With the frequency and severity of storms increasing, along with other climate impacts like rising sea levels, Māori peoples are facing increasingly dire climate crises and calling on the United Nations for help. At the United Nations Permanent Forum on Indigenous Issues, or UNPFII, Māori representatives called on New Zealand to include Māori people in disaster recovery plans, provide support for Indigenous-led climate initiatives, and fully implement the U.N. Declaration on the Rights of Indigenous Peoples – a nonbinding resolution that affirms international Indigenous rights. Māori representatives also called on the U.N. to pressure New Zealand to support Indigenous land rights.
“Cyclone Gabrielle exposed the human rights dimensions of climate change disaster,” said Claire Charters, Māori Indigenous Rights Governance Partner at the New Zealand Human Rights Commission. “Māori rights must be part of all climate change and emergency policy and law.”
The Māori say neglect in the aftermath of the storm is just the latest violation of their human rights by the New Zealand government that could be solved by a national action plan to implement the Declaration on the Rights of Indigenous Peoples. In 2019, Indigenous leaders and the New Zealand Human Rights Commission began discussions to do just that, but talks were postponed last year, with the government saying that the general public needed more awareness of the plan and its purposes.
But Māori leaders say that the plan fell victim to political maneuvering, with politicians unwilling to tackle a contentious issue ahead of elections. With limited room to work at home, they say bringing their concerns to the U.N. can get conversations moving again in the national system. “We can add pressure back home by being here and by having our public statement heard on the global stage,” Raroa said.
“We must ensure that Māori are centered in the discussions on mitigation and adapting to climate change, and that Indigenous knowledge is more deliberately considered,” a representative from New Zealand’s government said in a statement delivered at the Forum. The representative also highlighted the importance of the United Nations Declaration on the Rights of Indigenous Peoples, but did not mention any steps to implement it.
Hannah McGlade, an Indigenous Noongar member of the Permanent Forum from Australia, says that New Zealand’s reluctance to actually implement the declaration is common around the world. The U.S., Canada, and Australia have also been called out at UNPFII for their lack of action to implement the human rights standards. “We do see too great a gap between the declaration principles and the actions and conduct of countries globally,” McGlade said. “There has to be proactive commitments made through the plans.”

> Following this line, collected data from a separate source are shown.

Relaxed structures: P21/c MoO2(010) on Fm-3m Al(100)

3 cells of MoO2(010) on 10 of Al(100), with [001] along [011]; the film is strained by −0.1% and −2.1% in the plane and +1.1% along its normal. The learned potential PET-MAD placed the film on the substrate, for up to three pairs of terminations. DFT then relaxed up to 6 Å on each side of the interface, with the rest of the substrate held and the rest of the film rigid, and the same atoms of each slab alone.

The interface (60 Al, 30 Mo and 60 O atoms), relaxed in r2SCAN+rVV10:
150
Lattice="-5.6254 0 0 -2.8127 -14.0635 0 0 0 38.4" pbc="T T F"
Al -7.034 -12.661 7.417
Al -4.221 -12.661 7.417
Al -7.034 -9.848 7.417
Al -4.221 -9.848 7.417
Al -4.221 -7.035 7.417
Al -1.409 -7.035 7.417
Al -4.221 -4.223 7.417
Al -1.409 -4.223 7.417
Al -4.221 -1.41 7.417
Al -1.409 -1.41 7.417
Al -5.628 -11.252 9.447
Al -2.815 -11.252 9.447
Al -5.628 -8.44 9.447
Al -2.815 -8.44 9.447
Al -5.628 -5.627 9.447
Al -2.815 -5.627 9.447
Al -5.628 -2.814 9.447
Al -2.815 -2.814 9.447
Al -2.815 -0.002 9.447
Al -0.003 -0.002 9.447
Al -7.032 -12.657 11.461
Al -4.219 -12.657 11.461
Al -7.032 -9.845 11.461
Al -4.219 -9.845 11.461
Al -4.219 -7.032 11.461
Al -1.407 -7.032 11.461
Al -4.219 -4.219 11.461
Al -1.407 -4.219 11.461
Al -4.219 -1.407 11.461
Al -1.407 -1.407 11.461
Al -5.631 -11.244 13.439
Al -5.63 -8.469 13.447
Al -5.64 -5.628 13.442
Al -2.811 -11.236 13.451
Al -2.824 -8.406 13.462
Al -2.83 -5.6 13.466
Al -5.631 -2.785 13.496
Al -2.82 -2.803 13.545
Al -2.826 -0.011 13.508
Al -0.012 0 13.497
Al -4.164 -12.56 15.413
Al -7.15 -9.856 15.446
Al -6.987 -7.027 15.353
Al -6.94 -12.615 15.478
Al -4.232 -9.792 15.477
Al -4.237 -7.068 15.477
Al -4.325 -4.307 15.455
Al -1.377 -4.209 15.487
Al -4.322 -1.371 15.591
Al -1.483 -1.327 15.617
Al -2.723 -5.807 17.245
Al -3.009 -2.999 17.312
Al -5.592 -11.117 17.381
Al -5.948 -8.45 17.377
Al -2.794 -13.51 17.467
Al -5.396 -13.742 17.709
Al -3.107 -8.511 17.89
Al -6.034 -2.283 17.998
O -4.755 -7.951 18.676
O -3.17 -10.108 18.794
O -6.135 -5.53 18.759
Al -4.649 -4.683 18.81
O -1.938 -3.002 18.792
O -7.811 -12.5 18.887
O -3.41 -0.621 18.933
Mo -4.148 -11.999 19.513
Al -7.332 -10.829 19.616
Mo -5.052 -9.777 19.705
Mo -6.764 -7.194 19.716
Mo -2.196 -5.051 19.788
Mo -3.922 -2.387 19.759
Mo -5.114 -0.325 19.96
O -6.883 -9.133 20.612
O -4.069 -4.383 20.567
O -4.083 -13.752 20.654
O -5.726 -11.427 20.7
O -2.747 -6.688 20.73
O -5.56 -1.988 20.88
O -2.724 -11.368 21.069
O -5.564 -6.759 21.192
O -4.008 -9.009 21.307
O -1.159 -4.316 21.309
O -2.746 -2.047 21.288
O -6.812 -13.692 21.393
Mo -5.124 -5.099 22.246
Mo -6.804 -11.897 22.338
Mo -2.331 -9.751 22.257
Mo -3.974 -7.248 22.28
Mo -1.153 -2.547 22.319
Mo -2.293 -0.377 22.26
O -5.093 -12.618 23.215
O -2.272 -7.948 23.213
O -5.077 -3.292 23.225
O -6.34 -10.265 23.326
O -3.509 -5.601 23.301
O -0.699 -0.899 23.331
O -3.526 -10.284 23.658
O -6.321 -5.6 23.659
O -3.496 -0.902 23.689
O -7.914 -12.63 23.765
O -5.086 -7.952 23.756
O -2.274 -3.267 23.782
Mo -3.973 -11.915 24.686
Mo -6.785 -7.227 24.686
Mo -3.973 -2.54 24.686
Mo -5.098 -9.743 24.755
Mo -2.285 -5.056 24.755
Mo -5.098 -0.368 24.755
O -3.944 -13.687 25.739
O -6.757 -8.999 25.739
O -3.944 -4.311 25.739
O -5.514 -11.354 25.823
O -2.702 -6.667 25.823
O -5.514 -1.979 25.823
O -2.72 -11.358 26.112
O -5.532 -6.67 26.112
O -2.72 -1.982 26.112
O -6.766 -13.697 26.216
O -3.953 -9.009 26.216
O -1.14 -4.321 26.216
Mo -2.286 -9.74 27.124
Mo -5.099 -5.052 27.124
Mo -2.286 -0.364 27.124
Mo -6.763 -11.897 27.186
Mo -3.95 -7.209 27.186
Mo -1.138 -2.521 27.186
O -5.112 -12.648 28.238
O -2.3 -7.96 28.238
O -5.112 -3.272 28.238
O -6.354 -10.297 28.302
O -3.542 -5.609 28.302
O -0.729 -0.921 28.302
O -7.847 -12.607 28.734
O -3.491 -10.277 28.672
O -5.034 -7.92 28.734
O -6.303 -5.589 28.672
O -2.221 -3.232 28.734
O -3.491 -0.901 28.672
Mo -3.95 -11.988 29.543
Mo -6.763 -7.3 29.543
Mo -3.95 -2.612 29.543
Mo -5.169 -9.744 29.618
Mo -2.357 -5.056 29.618
Mo -5.169 -0.368 29.618
O -3.546 -13.425 30.747
O -6.359 -8.737 30.747
O -3.546 -4.05 30.747
O -4.608 -10.928 30.989
O -1.795 -6.24 30.989
O -4.608 -1.553 30.989

The strained slab of P21/c MoO2(010) alone (30 Mo and 60 O atoms), relaxed in r2SCAN+rVV10:
90
Lattice="-5.6254 0 0 -2.8127 -14.0635 0 0 0 25.6" pbc="T T F"
O -2.858 -12.998 6.673
O -4.312 -10.628 6.664
O -5.671 -8.31 6.673
O -1.499 -5.94 6.664
O -2.858 -3.622 6.673
O -4.312 -1.252 6.664
Mo -3.925 -12.017 7.947
Mo -6.738 -7.329 7.947
Mo -3.925 -2.641 7.947
Mo -5.234 -9.632 8.012
Mo -2.422 -4.944 8.012
Mo -5.234 -0.256 8.012
O -4.241 -13.85 8.631
O -7.054 -9.163 8.631
O -4.241 -4.475 8.631
O -5.695 -11.42 8.695
O -2.883 -6.732 8.695
O -5.695 -2.045 8.695
O -6.888 -13.695 9.349
O -2.827 -11.426 9.291
O -4.075 -9.007 9.349
O -5.64 -6.738 9.291
O -1.263 -4.319 9.349
O -2.827 -2.051 9.291
Mo -2.352 -9.77 10.34
Mo -5.165 -5.082 10.34
Mo -2.352 -0.394 10.34
Mo -6.81 -11.889 10.385
Mo -3.998 -7.201 10.385
Mo -1.185 -2.513 10.385
O -5.11 -12.615 11.253
O -2.297 -7.928 11.253
O -5.11 -3.24 11.253
O -6.342 -10.255 11.363
O -3.53 -5.567 11.363
O -0.717 -0.879 11.363
O -3.545 -10.262 11.739
O -6.358 -5.575 11.739
O -3.545 -0.887 11.739
O -7.934 -12.617 11.815
O -5.121 -7.929 11.815
O -2.309 -3.241 11.815
Mo -4.002 -11.896 12.76
Mo -5.127 -9.724 12.829
Mo -6.814 -7.208 12.76
Mo -2.314 -5.036 12.829
Mo -4.002 -2.52 12.76
Mo -5.127 -0.348 12.829
O -3.973 -13.667 13.813
O -6.786 -8.979 13.813
O -3.973 -4.292 13.813
O -5.543 -11.335 13.897
O -2.731 -6.647 13.897
O -5.543 -1.959 13.897
O -2.749 -11.338 14.186
O -5.561 -6.65 14.186
O -2.749 -1.963 14.186
O -6.795 -13.677 14.29
O -3.982 -8.989 14.29
O -1.169 -4.301 14.29
Mo -2.315 -9.72 15.198
Mo -5.128 -5.032 15.198
Mo -2.315 -0.344 15.198
Mo -6.792 -11.877 15.26
Mo -3.979 -7.189 15.26
Mo -1.167 -2.501 15.26
O -5.141 -12.628 16.312
O -2.329 -7.94 16.312
O -5.141 -3.252 16.312
O -6.383 -10.277 16.375
O -3.571 -5.59 16.375
O -0.758 -0.902 16.375
O -3.519 -10.257 16.746
O -6.332 -5.569 16.746
O -3.52 -0.881 16.746
O -7.876 -12.588 16.808
O -5.063 -7.9 16.808
O -2.25 -3.212 16.808
Mo -3.979 -11.968 17.617
Mo -6.791 -7.28 17.617
Mo -3.979 -2.592 17.617
Mo -5.198 -9.724 17.692
Mo -2.385 -5.036 17.692
Mo -5.198 -0.348 17.692
O -3.575 -13.405 18.821
O -6.388 -8.718 18.821
O -3.575 -4.03 18.821
O -4.637 -10.909 19.063
O -1.824 -6.221 19.063
O -4.637 -1.533 19.063

Relaxed structures: ScTe

A uniaxial stress strained ScTe along [0001]. Positive strain is tensile. The atoms and the rest of the lattice relaxed, so that the only stress is the imposed one.

ScTe (P63/mmc), relaxed in LDA (GPAW):
{"group": "P6_3/mmc", "cell": {"a": 4.015, "c": 13.467}, "sites": [["Sc", "4f", "1/3", "2/3", 0.6189], ["Te", "2a", 0, 0, 0], ["Te", "2c", "1/3", "2/3", 0.25]]}

ScTe (P63/mmc), relaxed in SCAN (VASP):
{"group": "P6_3/mmc", "cell": {"a": 4.129, "c": 13.74}, "sites": [["Sc", "4f", "1/3", "2/3", 0.6197], ["Te", "2a", 0, 0, 0], ["Te", "2c", "1/3", "2/3", 0.25]]}

ScTe (P63/mmc), relaxed in AM05 (SIESTA):
{"group": "P6_3/mmc", "cell": {"a": 4.081, "c": 13.682}, "sites": [["Sc", "4f", "1/3", "2/3", 0.6188], ["Te", "2a", 0, 0, 0], ["Te", "2c", "1/3", "2/3", 0.25]]}

ScTe (P63/mmc), +1% uniaxial strain along [0001], relaxed in r2SCAN (VASP):
{"group": "P6_3/mmc", "cell": {"a": 4.12, "c": 13.904}, "sites": [["Sc", "4f", "1/3", "2/3", 0.6199], ["Te", "2a", 0, 0, 0], ["Te", "2c", "1/3", "2/3", 0.25]]}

Meanwhile, as Māori continue to rebuild their own communities, they are also developing climate and environmental programs based on Indigenous traditions and practice, including reforestation and invasive species control. To fully realize these programs, the Māori say they need both more funding and more freedom to make land use decisions.
“We’re going to make the right choices for our land, so just provide the resources to help us get better,” Raroa said.